> Your instructions
Reproduce the records word for word, from the first line to the line containing "Cu₆Zn₅Ge (P2/m, no.".

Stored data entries
#####

Calculated properties

Cu₆Zn₅Ge (P2/m, no. 10), neutral copper vacancy (VCu) (next to 4 Cu, 1 Ge and 7 Zn), supercell size: 24 atoms | HSE06 | DOS within ~0.4 eV of E_F: 0.207 states/eV per atom
Zr₆Al₂P (P6̄2m, no. 189) | PBEsol | DOS within ~0.4 eV of E_F: 1.011 states/eV per atom | modulus of rigidity (Hill average): 57.36 GPa | Young's modulus (Voigt–Reuss–Hill average): 148.4 GPa | elastic stiffness c11: 198.8 GPa | elastic stiffness c12: 74.45 GPa | elastic stiffness c13: 90.14 GPa
MoRh6Ga (P4/mmm) | r2SCAN+D3(BJ) | DOS within ~0.4 eV of E_F: 0.663 states/eV per atom
Ru₃GaAl₂ (Cmmm, no. 65), neutral gallium vacancy (VGa), supercell size: 24 atoms | PBEsol | DOS within ~0.4 eV of E_F: 0.934 states/eV per atom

- RbHfF5 (P212121, no. 19): r2SCAN mass density 4.99 g/cc, energy above the convex hull of competing phases 43 meV per atom, cohesive energy of the solid 5.46 eV/atom
- Ta2H7SiAs3O18 (P1): r2SCAN mass density 4.39 g/cc, energy above the convex hull of competing phases 30 meV per atom, cohesive energy of the solid 4.88 eV/atom
- KMgP (P4/nmm): r2SCAN mass density 2.10 g/cc, energy above the convex hull of competing phases -167 meV per atom, cohesive energy of the solid 2.79 eV/atom
- Cs2TeF6 (Fm-3m, no. 225): r2SCAN+rVV10 mass density 4.42 g/cc, energy above the convex hull of competing phases 70 meV per atom, cohesive energy of the solid 3.68 eV/atom
- Li2GeMoO6 (R3, no. 146): r2SCAN mass density 4.91 g/cc, energy above the convex hull of competing phases 102 meV per atom, cohesive energy of the solid 5.04 eV/atom
- α-ZrI2 (P21/m): r2SCAN+rVV10 mass density 5.94 g/cc, energy above the convex hull of competing phases -57 meV per atom, cohesive energy of the solid 4.01 eV/atom
- Hf2ON2 (Ibca): r2SCAN mass density 10.51 g/cc, energy above the convex hull of competing phases 10 meV per atom, cohesive energy of the solid 7.49 eV/atom
- CsGaCr2O8 (P-3m1, no. 164): r2SCAN mass density 3.52 g/cc, energy above the convex hull of competing phases 8 meV per atom, cohesive energy of the solid 4.74 eV/atom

First-principles data

Crystal  Space group  Functional  Result  expt.
claudetite II (As2O3)  -  r2SCAN+rVV10  density 4.11 g/cm³; energy above competing phases 7 meV/atom; cohesive energy 4.23 eV/atom  density 4020 kg/m³ (monoclinic (claudetite II)), cohesive energy 4.1007 eV per atom (claudetite, 0 K)
CaCuO2  Cmmm  r²SCAN  volume 11.7 Å³ per atom  -
monoclinic MoTlLiO4  Cm, #8  r²SCAN  net magnetic moment 0.00 μB per atom  -
rhombohedral TlCs4Br5  R-3m, #166  HSE06  calculated least direct gap 5.13 eV  -
B2CN2  R3m  AFQMC on cohesion (against r2SCAN)  correction by AFQMC to the cohesive energy -0.01 eV per atom  -
monoclinic TlCsTe3  P2_1/c, #14  r2SCAN+rVV10  density 5.69 g/cm³; energy above competing phases 52 meV/atom; cohesive energy 2.66 eV/atom  -
NpPuO4  P4/mmm  r²SCAN  density 11.39 g/cm³; cohesive energy 6.79 eV/atom  -
monoclinic Na2GeIrO6  P2_1/c, #14  r²SCAN  largest atomic moment 1.01 μB; magnetisation 0.00 T; lead of parallel spins over the best other order -92.9 meV per magnetic atom  -
rhombohedral In2SrP2  R-3m, #166  r²SCAN  density 4.76 g/cm³; energy above competing phases -70 meV/atom; cohesive energy 3.46 eV/atom  -
cubic SnRh  P2_13, #198  r²SCAN  volume 17.1 Å³ per atom  volume 16.92 Å³/atom (diffraction)
tetragonal LaBC5  I4_1md, #109  r²SCAN  density 4.71 g/cm³; energy above competing phases 140 meV/atom; cohesive energy 7.02 eV/atom; states at Fermi level 0.15 per eV per atom  -
Hf6Ni16Si7  Fm-3m  r²SCAN  net magnetic moment 0.00 μB per atom  -
monoclinic SrSiOS2  P2_1/c, #14  r²SCAN  formation energy -2.15 eV per atom  -
monoclinic PtLa2  P2_1/c, #14  r²SCAN  volume 31.4 Å³ per atom  -
C15 Fe2Y  Fd-3m, #227  r²SCAN  density 6.68 g/cm³; cohesive energy 4.44 eV/atom; states at Fermi level 1.136 per eV per atom  -
KTiCl3  C2/m  r2SCAN+U  density 2.43 g/cm³; energy above competing phases -10 meV/atom  -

Calculated properties

compound & space group & case & theory & substitutional energy [eV] \\
\hline
Ru$_3$Pt & P6$_3$/mmc & copper incorporated on the ruthenium sublattice, 1 in 18 & SevenNet-l3i5 (machine-learned potential) & 0.49 \\
ordered BaGa$_{1.5}$Al$_{0.5}$ & Fmmm & potassium incorporated on the barium sublattice (next to 4 Al and 8 Ga), 1 in 8 & HSE06 & 1.44 \\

LiZn2GaSe4 [I-42m] by DFT-PBEsol -> Debye temperature from elastic constants 256.6 K
intermetallic SrPdAl<sub>3</sub> [Fmm2, no. 42] by DFT-PBEsol -> density of states N(E) averaged over approximately E<sub>F</sub> ± 0.4 eV 0.464 states/eV per atom
intermetallic ZrMoPt<sub>4</sub> [Pmmm, no. 47] by PET-MAD-S 1.6 (machine-learned potential) -> Voigt–Reuss–Hill shear modulus 94.35 GPa, Young's modulus (Voigt–Reuss–Hill average) 245.7 GPa, Poisson's ratio from the Hill-averaged bulk and shear moduli 0.302, v<sub>L</sub> (polycrystal) 4.472 km s⁻¹, polycrystalline shear wave velocity 2.381 km s⁻¹, Debye temperature from elastic constants 313.7 K
intermetallic MoNi<sub>3</sub>Al<sub>2</sub> [P4/mmm, no. 123] by rSCAN (remark: doubtful: it includes the strain energy of another functional's geometry) -> formation enthalpy -0.42 eV/atom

Ni<sub>8</sub>SiGe<sub>7</sub> (space group R3, #146) | PET-OMat-S (machine-learned potential) | volume: 13.0 Å³ per atom
theta-tantalum nitride, Nb substitutional on Ta, doped with 5.56% niobium | r2SCAN | lattice constant a: 2.941 Å | lattice constant c: 2.888 Å | mean distance from the doped site to its 6 nearest neighbours: 2.240 Å | change in volume per atom: 0.015 %
Mn<sub>2</sub>ZnO<sub>6</sub> (manganese zinc oxide) (space group P-31m, #162) | r2SCAN | bulk modulus: 164 GPa
AgGaP<sub>2</sub>Se<sub>6</sub> (space group P-31c, #163), Cd substitutional on Ga, substituted fraction x = 1/4 | TASK | net spin moment of the cell: 0.959 μB | largest spin moment on one atom: 0.154 μB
compound, symmetry, system, method, remark, result, observed
Ga3Te4, C2/m, -, r2SCAN meta-GGA, -, density of states within about 0.2 eV of the Fermi level 0.206 states/eV per atom, -
Ga7 P6 Sb1, "Cm, No. 8", -, DFT (PBEsol), doubtful, hole mass (harmonic mean over directions) 0.292 m_e, -
Mo1 Se2, "P-6m2, No. 187", under 1.5 GPa pressure, rev-vdW-DF2, -, hole mass (harmonic mean over directions) 1.312 m_e; median energy of the optical transitions 3.599 eV, "Mo1 Se2 (P63/mmc): hole mass 0.6 m_e (monolayer, 80 K, micro-ARPES)"
Ba1 Pd1 S2, "Cmcm, No. 63", (001)-plane biaxial strain: -3%, TASK, doubtful, hole mass (harmonic mean over directions) 1.458 m_e, -
Cd4 Mg1 S8 Zn3, "P3m1, No. 156", under uniaxial strain of +0.8% in the [0001] direction, GAM, -, calculated smallest direct gap 1.713 eV, -
Bi1 In2 Sr2, "Cmmm, No. 65", -, r2SCAN meta-GGA, -, volume 33 Å³ per atom, -
Cl4 In2 K1 Tl1, "P2/m, No. 10", -, r2SCAN meta-GGA, -, elastic Debye temperature 134.0 K, -
Al1 Cu1 Hg2 Te4, "Pmn21, No. 31", under uniaxial strain of -1% in the [100] direction, HSE06 hybrid DFT, -, calculated band gap 0.9 eV, -
B2 O6 Pt1 Sr1, "R-3, No. 148", (0001)-plane biaxial strain: -2.4%, r2SCAN meta-GGA, -, volume 11 Å³ per atom, -
Ag1 Al1 O2, "P63/mmc, No. 194", -, r2SCAN meta-GGA, -, mean electron effective mass 0.52 electron masses, -
Mn2Co3Al, Cmmm, -0.5% uniaxial strain along [001], PBEsol+DMFT, -, largest lasting moment of a d shell in the paramagnet 3.148 μB; largest instantaneous moment of a d shell 3.394 μB, -
Cd6 Mg1 S8 Zn1, "P-42m, No. 111", -, DFT (PBEsol), -, hole mass (harmonic mean over directions) 0.352 m_e, -
In12C2P3N, P1, +2.4% biaxial strain in the (001) plane, r2SCAN meta-GGA, -, volume 21 Å³ per atom, -
Al5 Mn2 Sc1, "I4/mmm, No. 139", "under biaxial strain of +1.6% in the (001) plane, other dimensions fixed", PBEsol+DMFT, -, largest lasting moment of a d shell in the paramagnet 2.744 μB; largest instantaneous moment of a d shell 3.103 μB, -
As1 Hf6 P3 Sc2, "Amm2, No. 38", -, TM, -, density of states within about 0.4 eV of the Fermi level 0.631 states/eV per atom, -
Ag1 As2 In3 Te2, "P-4m2, No. 115", -, r2SCAN meta-GGA, -, formation energy -0.4 eV per atom, -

| formula | space group | case | theory | remark | result |
|---|---|---|---|---|---|
| KHI2 | I4/mcm | (100) surface, 3.9 Å film | DFT (LDA) | - | electron affinity 1.8 eV |
| orthorhombic SnAg2RaS4 | I222, orthorhombic | (010) face, t_film = 3.6 Å | DFT (r2SCAN) | - | surface formation energy 0.3 J/m² |
| rhombohedral InGeTe3 | R-3, rhombohedral | 2D sheet, 1 layer thick | HSE06+D3 | - | computed min. direct gap 1.662 eV; directional harmonic mean hole mass ⟨1/mh*⟩⁻¹ 0.267 m₀ |
| Zr8Al2C3N3 | P-3m1 | neutral C-on-N antisite (site 1 of 2), 48-atom cell | DFT (r2SCAN) | - | average outward breathing displacement of the defect's nearest neighbours -0.015 Å; maximum atomic displacement in the host lattice 0.037 Å |
| TaRhCu4 | F-43m | - | hybrid DFT (HSE06) | - | density of states within about 0.4 eV of the Fermi energy 0.208 states/eV per atom |
| cubic BiInMg | F-43m, cubic | neutral indium vacancy defect (VIn), 24-atom supercell | DFT (r2SCAN) | - | average outward breathing displacement of the defect's nearest neighbours -0.278 Å; maximum atomic displacement in the host lattice 0.278 Å |
| monoclinic Mo2W3Ta2 | C2/m, monoclinic | neutral antisite tantalum on the tungsten sublattice (TaW) (14-fold site), 28-atom supercell | hybrid DFT (HSE06) | - | density of states within about 0.4 eV of the Fermi energy 0.448 states/eV per atom |
| monoclinic AlScY2N4 | C2/m, monoclinic | strontium-for-yttrium substitution (SrY), on 1 of 8 sublattice sites | DFT (r2SCAN) | - | a-axis length 10.80 Å; lattice parameter b 3.235 Å; c 5.835 Å; mean distance between the dopant and its 6 nearest neighbours 2.527 Å; per-atom volume change ΔV/V0 2.831 % |
| La2PdZn | P21/m | (110) surface, 10.6 Å film | rev-vdW-DF2 | - | density of states within about 0.2 eV of the Fermi energy 1.088 states/eV per atom |
| monoclinic CuLa6Se5 | C2/m, monoclinic | (010) face, t_film = 19.1 Å | HSEsol | doubtful: it includes the strain energy of another functional's geometry | surface formation energy 1.0 J/m² |
| monoclinic Zn3Mg2S4Se | Cm, monoclinic | neutral magnesium vacancy defect (VMg) (next to 3 S and 1 Se), 30 atoms per supercell, pure elements as reference | DFT (PBEsol) | doubtful | E_form 5.4 eV |
| Ag2SiSeTe2 | Cmc21 | (010) surface, 11.1 Å film | DFT (PBEsol) | - | ionization energy 5.1 eV |
| tetragonal CuRbF3 | I4/mcm, tetragonal | (100) face, t_film = 5.9 Å | PBEsol+DMFT | - | largest persistent d-electron local moment in the paramagnet 0.945 μB; instantaneous d-shell moment (maximum over sites) 0.978 μB |
| rhombohedral ZrHfGe2 | R-3m, rhombohedral | neutral hafnium vacancy defect (VHf), 52 atoms per supercell, pure elements as reference | optB88-vdW | doubtful: it includes the strain energy of another functional's geometry | E_form 3.7 eV |
| FePdTe4 | P2/m | - | DFT (r2SCAN) | - | computed VBM–CBM gap 0.0 eV |
| Ga4P3Sb | Cm | - | hybrid DFT (HSE06) | - | computed min. direct gap 1.034 eV |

#####

> Your solution
Calculated properties

Cu₆Zn₅Ge (P2/m, no. 10), neutral copper vacancy (VCu) (next to 4 Cu, 1 Ge and 7 Zn), supercell size: 24 atoms | HSE06 | DOS within ~0.4 eV of E_F: 0.207 states/eV per atom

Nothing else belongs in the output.